The fathers unanimously condemned the taking of interest, Tertullian, Cyprian, Ambrose, Augustine and Jerome can be quoted against it. The popes followed the teachings of the fathers and forbade it under severe penalties. The priests guilty of this sin were degraded from their orders. The laymen found guilty were excommunicated. Interest paid could be reclaimed, not only from the usurer but from his heirs. A bargain, though confirmed by an oath never to claim back the interest paid, was declared not binding. This action of the popes was confirmed by councils.
Charlemagne, in France, forbid the taking of usury either by priests or laity.
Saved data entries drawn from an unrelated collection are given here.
First-principles data

gaseous NiH(NH2)Cl2 was studied in PW6B95-D3(BJ)//ωB97X-V (remark: spin-contaminated; a species has a lower, rearranged form), where its spin-splitting energy E(S = 1) − E(S = 0) equals 16.0 kJ/mol.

We ran HSE on the (100) facet of SnAg₂Au (No. 119) (8.6 Å film) and found that its work function is 4.32 eV.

Simulation summary

Hf2Pt2AlSb (110) surface [I-42d, #122], d_slab = 4.4 Å | HISS+SOC (remark: doubtful: it includes the strain energy of another functional's geometry) | E_surf: 1.97 J/m^2
Ba2MgAu6Al (10-10) surface [R-3m, #166], d_slab = 7.9 Å | r2SCAN | electron work function: 3.68 eV
CaCu2Al2 [P4/nmm, #129] | AM05 (remark: doubtful) | electronic DOS in a window of about ±0.2 eV centered on the Fermi energy: 0.443 states/eV per atom
UWC2 (001) surface [Pnma, #62], d_slab = 11.0 Å | HSE06 (remark: doubtful: it includes the strain energy of another functional's geometry) | E_surf: 3.35 J/m^2
KCdCO3F [P-6c2, #188], neutral oxygen vacancy, 42-atom supercell, elemental reference states | HSE06 (remark: doubtful: it includes the strain energy of another functional's geometry) | formation enthalpy: 4.13 eV
La2Pt3InSi4 [P-4m2, #115], neutral platinum-on-silicon antisite (site 2 of 3), calculated in a cell of 30 atoms | r2SCAN | average displacement of first-nearest-neighbor atoms away from the defect site: 0.181 Å | maximum host-atom displacement: 0.184 Å
Hf5ZrS3 [R3, #146] | PET-MAD-S 1.6 (machine-learned potential) | formation enthalpy: -1.19 eV/atom
TaRh3 [P63/mmc], (0001) surface, 8.8 Å film | r²SCAN+SOC | E_surf: 2.56 J/m^2
Cs2HgBr [Cmcm, #63] | PET-MAD-S 1.6 (machine-learned potential) (remark: without LO-TO splitting) | maximum zone-center phonon frequency (no LO-TO splitting): 86 cm^-1
HfTa5W6 [C2/m, #12], neutral tantalum vacancy (site 2 of 3), 24-atom supercell, elemental reference states | HSE06 (remark: doubtful: it includes the strain energy of another functional's geometry) | formation enthalpy: 5.28 eV
Cd6ZnSe3Te4 [Cm, #8] | r2SCAN | calculated maximum gap around the Fermi energy: 0.970 eV | calculated energy separation between the highest filled and lowest empty states: 0.970 eV
Ba2Au6Ge3 [P31m, #157] | HSE06 | electronic DOS in a window of about ±0.4 eV centered on the Fermi energy: 0.362 states/eV per atom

Computed values

Compound	Space group	Case	experiment	Method	Remark	Computed smallest direct gap [eV]
Cd₃AsBr₂Cl	#6	on the lattice of Cd3SbBr2Cl	-	DFT-HSE06	-	1.690
Zn₂MgSSe₂	#119	-	-	DFT-HSE06	-	3.064
yttrium rhodium telluride YRhTe	#216	-	-	DFT-PBEsol	-	0.336
SnCsFBr₂	#11	at 6 GPa	-	DFT-r2SCAN	-	3.310
Cd₃Sn₂SSe₄	#160	on the lattice of Sn2Ge3SSe4	-	HISS	doubtful: it relaxed to a cell whose proportions differ from the given one's by over 8%	1.554
alpha-SnS	Pnma	at 4.5 GPa	SnS (alpha-SnS, orthorhombic Pnma) at ambient pressure: smallest direct gap 1.3 eV (single crystal, 300 K, spectroscopic ellipsometry)	DFT (LDA)	-	0.642
magnesium mercury zinc selenide MgHg₂Zn₂Se₅	#119	-	-	evGW@r2SCAN	-	1.530
Hf-Rh-Bi compound HfRhBi	#216	on the lattice of HfRhSb	-	DD-PBE0	-	0.915
ordered Sr₀.₈Ba₀.₂S	#139	on the lattice of Sr4PbS5	-	DFT-HSE06	-	3.238
indium vanadium selenide In₃VSe₄	#217	-	-	DD-r2SCANH	-	2.013
hexagonal La₂O₃	-	-0.75% uniaxial strain along [1-100]	La2O3 (C-form, Ia-3): optical gap 5.6 eV (film, onset of strong absorption, UV absorption edge)	r2SCAN+SOC	-	4.336
Ra₂AsI	#166	-2% uniaxial strain along [11-20]	-	DFT-HSE06	-	1.877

A council at Westminster (1126) approved the degradation of all clergy, who were guilty of this practice.
Archbishop Sands said: "This canker (usury) hath corrupted all England."
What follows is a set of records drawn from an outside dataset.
DFT results

CsAgCo2Cl8 (space group P1) / r2SCAN+U+rVV10 / m_e* along a: 6.9 m_e
orthorhombic Al2Cu3Pt3 (space group Pmmm, no. 47) / DFT-r2SCAN / reflectance (λ = 450 nm): 55 % / reflectance (λ = 550 nm): 58 % / reflectance (λ = 633 nm): 63 % / reflectance (λ = 650 nm): 64 %
monoclinic Cd3Se3O10 (space group P21, no. 4) / DFT-HSE06 / calculated band gap: 4.97 eV [experiment: band gap = 4.39 eV (298 K, UV-vis diffuse reflectance)]
trigonal HfSeS (space group P3m1, no. 156) / DFT-HSE06 / calculated minimum direct energy gap: 2.45 eV / calculated electronic band gap E_g with SOC included: 1.28 eV / calculated minimum vertical band gap in the presence of SOC: 2.25 eV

First-principles data

Bi4Se3 in R-3m | DFT-PBEsol | incompressibility: 42 GPa
In<sub>6</sub>As<sub>2</sub>Se<sub>3</sub>S in C2 | PET-MAD-S 1.6 (machine-learned potential) | incompressibility: 57 GPa
SrLiBi in P6<sub>3</sub>/mmc | DFT-PBEsol | incompressibility: 32 GPa
Ru<sub>2</sub>GaAl in P4/mmm | MACE-MPA-0 (machine-learned potential) | incompressibility: 192 GPa
Cs<sub>3</sub>Li<sub>2</sub>Br<sub>5</sub> in Imm2 | PET-OMAD-S (machine-learned potential) | incompressibility: 16 GPa
NaBeBi in P6<sub>3</sub>/mmc | PET-OMat-S+D3(BJ) (machine-learned potential) | incompressibility: 35 GPa
CaScCo2Pb2 in P-3m1 | hybrid DFT (HSE06) | incompressibility: 69 GPa
Sc2RuAl in Fm-3m | DFT (r2SCAN) | incompressibility: 118 GPa
BeCuAgSiS<sub>4</sub> in I-4 | DFT-PBEsol | incompressibility: 87 GPa
Rb<sub>3</sub>SbF<sub>6</sub> in R3 | DFT-PBEsol | incompressibility: 21 GPa
CsLiSnBr2Cl4 in C2 | MACE-MPA-0+D3(BJ) (machine-learned potential) | incompressibility: 11 GPa
CuHg<sub>2</sub>InTe<sub>4</sub> in Cm | MACE-MPA-0 (machine-learned potential) | incompressibility: 37 GPa
Mg<sub>3</sub>Hf<sub>5</sub>ZrN<sub>3</sub> in Cm | PET-OMAD-S (machine-learned potential) | incompressibility: 104 GPa
ZrTi<sub>5</sub>W<sub>2</sub>Zn<sub>4</sub> in I4/mmm | PET-OMat-S (machine-learned potential) | incompressibility: 120 GPa
MgYIr<sub>2</sub>Ga<sub>2</sub> in P-3m1 | DFT-PBEsol | incompressibility: 119 GPa
HfZrSiGeO<sub>8</sub> in I-4m2 | DFT-PBEsol | incompressibility: 216 GPa
PtNiSi<sub>4</sub> in R-3m | PET-OMAD-S (machine-learned potential) | incompressibility: 148 GPa
HfTaAsP in P6<sub>3</sub>mc | PET-OMat-S (machine-learned potential) | incompressibility: 152 GPa
YMoC2 in P63/mmc | PET-MAD-S 1.6 (machine-learned potential) | incompressibility: 212 GPa
Cd<sub>3</sub>Zn<sub>3</sub>S<sub>4</sub>Se<sub>2</sub> in P3m1 | DFT-PBEsol | incompressibility: 64 GPa
Ti5In in P4/mmm | DFT-PBEsol | incompressibility: 111 GPa
Cs<sub>2</sub>NaTaTe<sub>2</sub>Se<sub>2</sub> in C2 | DFT-PBEsol | incompressibility: 13 GPa
Ra<sub>3</sub>BaO<sub>4</sub> in Cmmm | PET-MAD-S 1.6+D3(BJ) (machine-learned potential) | incompressibility: 69 GPa
BaSrS<sub>2</sub>O<sub>6</sub> in R-3 | hybrid DFT (HSE06) | incompressibility: 47 GPa
ZrPtS<sub>4</sub> in Cm | HSE06+D3(BJ) | incompressibility: 51 GPa
MgHg<sub>4</sub>Te<sub>5</sub> in R3m | PET-MAD-S 1.6 (machine-learned potential) | incompressibility: 38 GPa
CsI in Fm-3m | DFT (LDA) | incompressibility: 13 GPa; vs experimental value: CsI (cubic, Pm-3m): bulk modulus 13 GPa (293 K, polycrystal average from single-crystal data)
V<sub>5</sub>Zn in Cmmm | PET-OMAD-S (machine-learned potential) | incompressibility: 160 GPa
InAsO<sub>4</sub> in I-4 | DFT-PBEsol | incompressibility: 15 GPa
BaScB2O6 in R-3 | DFT (r2SCAN) | incompressibility: 85 GPa
K<sub>2</sub>NaVO<sub>8</sub> in I-42m | MACE-MPA-0 (machine-learned potential) (remark: doubtful: it relaxed to a cell whose proportions differ from the given one's by over 8%) | incompressibility: 38 GPa
Na3CuAgAuC6 in Cm | PET-MAD-S 1.6 (machine-learned potential) | incompressibility: 46 GPa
Computed values

Compound	Space group	Case	Functional	Remark	Result	experimental value
BaCaMg2P2H2	Imma	-	DFT (PBEsol)	-	direction-averaged hole mass m_h (harmonic mean) 0.872 mₑ; BaMgPH–CaMgPH mixing energy (P4/nmm endmembers as reference) 10.21 meV per atom	-
CsAlSe2	C2/c	-	WC	-	direction-averaged hole mass m_h (harmonic mean) 1.525 mₑ	-
CsRbSe6	P1	-	DFT (PBEsol)	doubtful: it relaxed to a cell whose proportions differ from the given one's by over 8%	direction-averaged hole mass m_h (harmonic mean) 1.615 mₑ; CsSe3–RbSe3 mixing energy (P-1 endmembers as reference) 2.350 meV per atom	-
Mg2CdHgSe4	Cm	-	DFT (r2SCAN)	-	direction-averaged hole mass m_h (harmonic mean) 0.301 mₑ; Cd3HgSe4–Mg3HgSe4 mixing energy (R3m endmembers as reference) 1.456 meV per atom	-
MgZnNa4Si2Se8	Amm2	-	DFT (r2SCAN)	doubtful	direction-averaged hole mass m_h (harmonic mean) 1.071 mₑ	-
In2HfO5	Cmcm	-	DFT (PBEsol)	-	direction-averaged hole mass m_h (harmonic mean) 1.484 mₑ; isotropic shear modulus μ (Hill approximation) 51.14 GPa; isotropic Young's modulus in the Voigt–Reuss–Hill (VRH) scheme 138.5 GPa; Poisson's ratio (Voigt–Reuss–Hill average) 0.354; polycrystalline P-wave velocity 5.644 km/s	-
Ba2SrSTeSe	Pm	-	GLLB-SC	-	direction-averaged hole mass m_h (harmonic mean) 0.591 mₑ	-
BaGe7As3P9	P1	-	DFT (PBEsol)	doubtful	direction-averaged hole mass m_h (harmonic mean) 0.421 mₑ	-
tungsten telluride	P-6m2	two-dimensional structure, number of layers: 3	r2SCAN+rVV10	doubtful	direction-averaged hole mass m_h (harmonic mean) 0.395 mₑ	-
ScAlV2O8	I-4m2	-	TM	-	direction-averaged hole mass m_h (harmonic mean) 2.442 mₑ	-
Mo2SSe2Te	Cm	two-dimensional structure, layer number N = 1	rVV10	doubtful	direction-averaged hole mass m_h (harmonic mean) 0.789 mₑ	-
RbK2Nb3O9	P3m1	-	MVS	doubtful	direction-averaged hole mass m_h (harmonic mean) 1.677 mₑ	-
zirconium trisulphide	P2_1/m	-	HSE06+D3(BJ)	-	direction-averaged hole mass m_h (harmonic mean) 0.649 mₑ	hole mass = 0.87 m_e (along b, nano-ARPES)
OsGe	P2_13	-	DFT (LDA)	-	direction-averaged hole mass m_h (harmonic mean) 0.921 mₑ	-
Rb2PdBr4Cl2	I4/mmm	-	r2SCAN+rVV10	doubtful	direction-averaged hole mass m_h (harmonic mean) 0.962 mₑ	-
InAl2GaAs2Sb2	Cm	-	hybrid DFT (HSE06)	-	direction-averaged hole mass m_h (harmonic mean) 0.207 mₑ; InAl3As2Sb2–InGa3As2Sb2 mixing energy (Cm endmembers as reference) -7.424 meV per atom	-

A council in Vienna (1311) reaffirmed the denunciations of previous popes and councils, and then adds: "If any shall obstinately persist in the error of presuming to affirm that the taking of usury is not a sin, we decree that he shall be punished as a heretic."
There is no record of the repeal of any of these edicts.
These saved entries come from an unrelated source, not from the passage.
Simulation summary

| Crystal | Space group | System | Theory | Result |
|---|---|---|---|---|
| PrPdBi | F-43m | (100) surface | DFT-r2SCAN | WF 3.46 eV |
| orthorhombic ScNi₅P₂ | #71 | - | DFT-r2SCAN | heat of formation -0.71 eV per atom |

Simulation summary

Formula & Case & Theory & Remark & Bader charge on that N atom [e] \\
\hline
N_O in amorphous In-Ga-Zn-O (In:Ga:Zn = 1:3:2) & charge 0, bonds r(Ga–N) = 1.90 Å and 1.91 Å, r(Zn–N) = 1.98 Å & r2SCAN & a learned potential made the glass & -1.16 \\
one N atom replacing one O atom in amorphous Ga-Zn oxide (Ga:Zn atomic ratio 1:1) & charge 0, with N bonded to Ga at 1.95 Å, Ga at 1.98 Å, Zn at 1.99 Å, Zn at 2.17 Å & r2SCAN & a learned potential made the glass & -1.29 \\
N occupying the oxygen site in underdense a-InGaZnO₄ (ρ = 5.53 g cm⁻³) & charge 0, with N bonded to Zn at 1.99 Å, In at 2.18 Å, In at 2.41 Å, In at 2.48 Å & r2SCAN & a learned potential made the glass & -1.17 \\
N_O in amorphous In-Ga-Zn-O (In:Ga:Zn = 1:1:2) & charge 0, with N bonded to Zn at 1.96 Å, In at 2.17 Å, In at 2.18 Å, In at 2.27 Å & r2SCAN & a learned potential made the glass & -1.22 \\
N_O in amorphous In-Ga-Zn-O (In:Ga:Zn = 10:1:1) & total charge 0, r(N–Ga) = 1.90 Å, r(N–In) = 2.06 Å and 2.19 Å & r2SCAN & a learned potential made the glass & -1.15 \\
N_O in amorphous In-Ga-Zn-O (In:Ga:Zn = 1:4:1) & charge 0, with N bonded to Ga at 1.85 Å, Ga at 2.06 Å, Ga at 2.09 Å, In at 2.51 Å & r2SCAN & a learned potential made the glass & -1.22 \\
N_O in amorphous In-Ga-Zn-O (In:Ga:Zn = 4:1:1) & charge 0, with N bonded to In at 2.12 Å, In at 2.14 Å, In at 2.18 Å, In at 2.27 Å & r2SCAN & a learned potential made the glass & -1.23 \\
N on O's site in amorphous In-Ga oxide (In:Ga = 1:2) & charge 0, with N bonded to Ga at 1.96 Å, Ga at 1.97 Å, In at 2.19 Å & r2SCAN & a learned potential made the glass & -1.16 \\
Simulation summary

| Compound | Space group | System | Theory | Density of electronic states g(E) within roughly 0.4 eV on either side of the Fermi level [states/eV per atom] |
|---|---|---|---|---|
| HfZr3 | P63/mmc | sodium-for-zirconium substitution, doped with 16.7% sodium | DFT-PBE | 1.085 |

The leaders of the Protestant reformation also denounced usury.
Luther was violent in his opposition, using the strongest language he could command. "Whoever eats up, robs and steals the nourishment of another, commits as great a murder, as he who carves a man or utterly undoes him. Such does a usurer, and he sits the while on his stool, when he ought rather to be hanging from the gallows."
Melancthon, Beza and others are accounted against usury.
The decisions of Ecclesiastical Councils were numerous and emphatic until the seventeenth century. Since that time interest taking has become common, all but universal, but there is no record found anywhere of its direct approval by any ecclesiastical body. The Church has come to tolerate it but has never given it official approval.